**Task directions**
Exactly the lines from the one holding "-1.5%, (0001) plane" through the final line of the data are wanted, copied as written.

[Extracted records]
Simulation summary

formula  symmetry  system  theory  remark  result  expt.
intermetallic RuRh  C2  12 GPa  PBE  -  calculated band gap 0.0 eV  -
zirconium aluminum niobium nitride ZrAl$_{4}$Nb$_{3}$N$_{8}$  R3m  10 GPa  CHGNet 0.3.0 (machine-learned potential)  -  average volume per atom 9 Å3/atom  -
Hf$_{2}$S$_{2}$Se$_{4}$Zr  -  atomically thin sheet, uniaxial ΔL/L$_{0}$ = +2.25% along the in-plane direction orthogonal to a shortest lattice vector  r²SCAN+rVV10  -  harmonic mean of the directional hole effective masses 0.226 mₑ  -
iron indium sulfide FeIn$_{2}$S$_{4}$  Fd-3m  -  PET-OMat-S (machine-learned potential)  -  G$_{H}$ 29.94 GPa; Hill Young's modulus E$_{H}$ 78.44 GPa; c$_{11}$ 95.13 GPa; c$_{12}$ 55.64 GPa; c$_{44}$ 39.58 GPa; Poisson's ratio (Voigt–Reuss–Hill average) 0.310  -
KLaO$_{6}$TiZr  P2/m  3 GPa  HSE06  -  calculated band gap 3.6 eV  -
lanthanum lutetium niobium oxide LaLuNb$_{2}$O$_{8}$  I-4  -  PBE  -  average volume per atom 13 Å3/atom  -
intermetallic Ir$_{2}$CoAl$_{3}$  C2/m  -  r²SCAN  -  calculated band gap 0.0 eV  -
platinum iridium silicide PtIrSi$_{2}$  Pmn2$_{1}$  biaxial ε$_{∥}$ = +1%, (001) plane  PBEsol  -  DOS near E$_{F}$ (about ±0.2 eV) 0.134 states/eV per atom; energy difference ΔE with respect to the unstrained lattice 3.274 meV per atom; direction-averaged in-plane stress σ$_{ip}$ (positive for tension) 3.646 GPa  -
hafnium tungsten molybdenum nitride HfW$_{3}$Mo$_{2}$N$_{6}$  P-3m1  4 GPa  SevenNet-0 (machine-learned potential)  -  average volume per atom 10 Å3/atom  -
magnesium cadmium tin selenide Mg$_{2}$CdSn$_{5}$Se$_{8}$  Pm  -  r²SCAN  -  harmonic mean of the directional hole effective masses 1.014 mₑ  -
cubic O$_{3}$PbZr  Pm-3m  -  SevenNet-0 (machine-learned potential)  -  heat of formation -2.4 eV atom⁻¹  -
GeN$_{4}$Si$_{2}$  Cc  biaxial ε$_{∥}$ = -1.5%, (001) plane  PBEsol  -  average volume per atom 10 Å3/atom  -
GeHfS$_{8}$Zr$_{2}$  Pmm2  -  SCAN  -  DOS near E$_{F}$ (about ±0.4 eV) 0.342 states/eV per atom  -
Ge$_{2}$HfO$_{8}$Zr  I-4  (001) biaxial strain, ε$_{∥}$ = +1.5%, ε$_{⊥}$ = 0  PBEsol  doubtful  harmonic mean of the directional hole effective masses 5.036 mₑ  -
B$_{6}$N$_{5}$P  P31m  -  PBEsol  -  harmonic mean of the directional hole effective masses 0.663 mₑ  -
intermetallic Mg$_{3}$Tm  Pm-3m  -  LDA  -  net magnetic moment μ 0.3 Bohr magnetons per atom  -
GdTaO4  P2/c  +4.5% biaxial strain in the (100) plane  PBEsol  -  average volume per atom 13 Å3/atom  unstrained GdTaO4 (P2/c): volume 12.61 Å³/atom (diffraction)
yttrium scandium indium nitride Y$_{2}$ScInN$_{4}$  R3m  (0001) biaxial strain, ε$_{∥}$ = -4.5%, ε$_{⊥}$ = 0  PET-MAD-S 1.6 (machine-learned potential)  -  energy difference ΔE with respect to the unstrained lattice 78.22 meV per atom; direction-averaged in-plane stress σ$_{ip}$ (positive for tension) -23.02 GPa  -
Sr2MnO4  I4/mmm  +3.38% shear strain between [100] and [001]  SevenNet-l3i5 (machine-learned potential)  -  energy difference ΔE with respect to the unstrained lattice 2.659 meV per atom; τ$_{shear}$ 1.882 GPa  -
Ga4PAs3  Fmm2  -  PBE  -  average volume per atom 23 Å3/atom  -
HfSeTe  -  atomically thin sheet  HSE06  doubtful  E$_{vac}$ − E$_{CBM}$ 5.1 eV  -
lead ruthenium tin oxide PbRu$_{2}$SnO$_{6}$  R3  -  LDA  -  crystal density 9.408 g/cc; mean nearest-neighbour (NN) spacing 2.059 angstrom; cell parameter a 5.642 angstrom; cell length c 11.98 angstrom; average distance from the Ru site to its 6 nearest neighbors 2.024 angstrom  -
BrPWZr  Pmm2  -  PET-OMAD-S (machine-learned potential)  without LO-TO splitting  top zone-centre optical mode 406 cm⁻¹  -
tungsten rhenium oxide WReO$_{6}$  P4/mmm  biaxial ε$_{∥}$ = -1.2%, (001) plane  PBE  -  DOS near E$_{F}$ (about ±0.2 eV) 0.166 states/eV per atom; energy difference ΔE with respect to the unstrained lattice 8.622 meV per atom; direction-averaged in-plane stress σ$_{ip}$ (positive for tension) -8.408 GPa  -
AsGaInP  R3m  biaxial ε$_{∥}$ = -1%, (0001) plane  PET-OMat-S (machine-learned potential)  -  energy difference ΔE with respect to the unstrained lattice 1.877 meV per atom; direction-averaged in-plane stress σ$_{ip}$ (positive for tension) -1.229 GPa  -
niobium hydride NbH$_{5}$  I4/m  -  r²SCAN  doubtful: it includes the strain energy of another functional's geometry  heat of formation 0.6 eV atom⁻¹  -
CaFCl  P4/nmm  -  PBE  -  average volume per atom 18 Å3/atom  volume 17.23 Å³/atom (diffraction)
intermetallic CaRh$_{2}$  Fd-3m  5 GPa  WC  -  DOS near E$_{F}$ (about ±0.2 eV) 1.028 states/eV per atom  -
intermetallic GdLaAg$_{4}$Sn$_{4}$  P4mm  biaxial ε$_{∥}$ = +1%, (110) plane  SevenNet-0 (machine-learned potential)  -  average volume per atom 25 Å3/atom  -
HgSSeZn  P3m1  biaxial ε$_{∥}$ = -1.5%, (0001) plane  PBE  -  ε$_{zz}$ (z normal to the (0001) plane) 1.101 %  -
InScSe3  P63/mmc  -  r²SCAN  doubtful: it includes the strain energy of another functional's geometry  heat of formation -1.2 eV atom⁻¹  -
BaMoO2S  P4/mmm  -  WC  -  DOS near E$_{F}$ (about ±0.2 eV) 0.450 states/eV per atom  -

**Answer to this exercise**
HgSSeZn  P3m1  biaxial ε$_{∥}$ = -1.5%, (0001) plane  PBE  -  ε$_{zz}$ (z normal to the (0001) plane) 1.101 %  -
InScSe3  P63/mmc  -  r²SCAN  doubtful: it includes the strain energy of another functional's geometry  heat of formation -1.2 eV atom⁻¹  -
BaMoO2S  P4/mmm  -  WC  -  DOS near E$_{F}$ (about ±0.2 eV) 0.450 states/eV per atom  -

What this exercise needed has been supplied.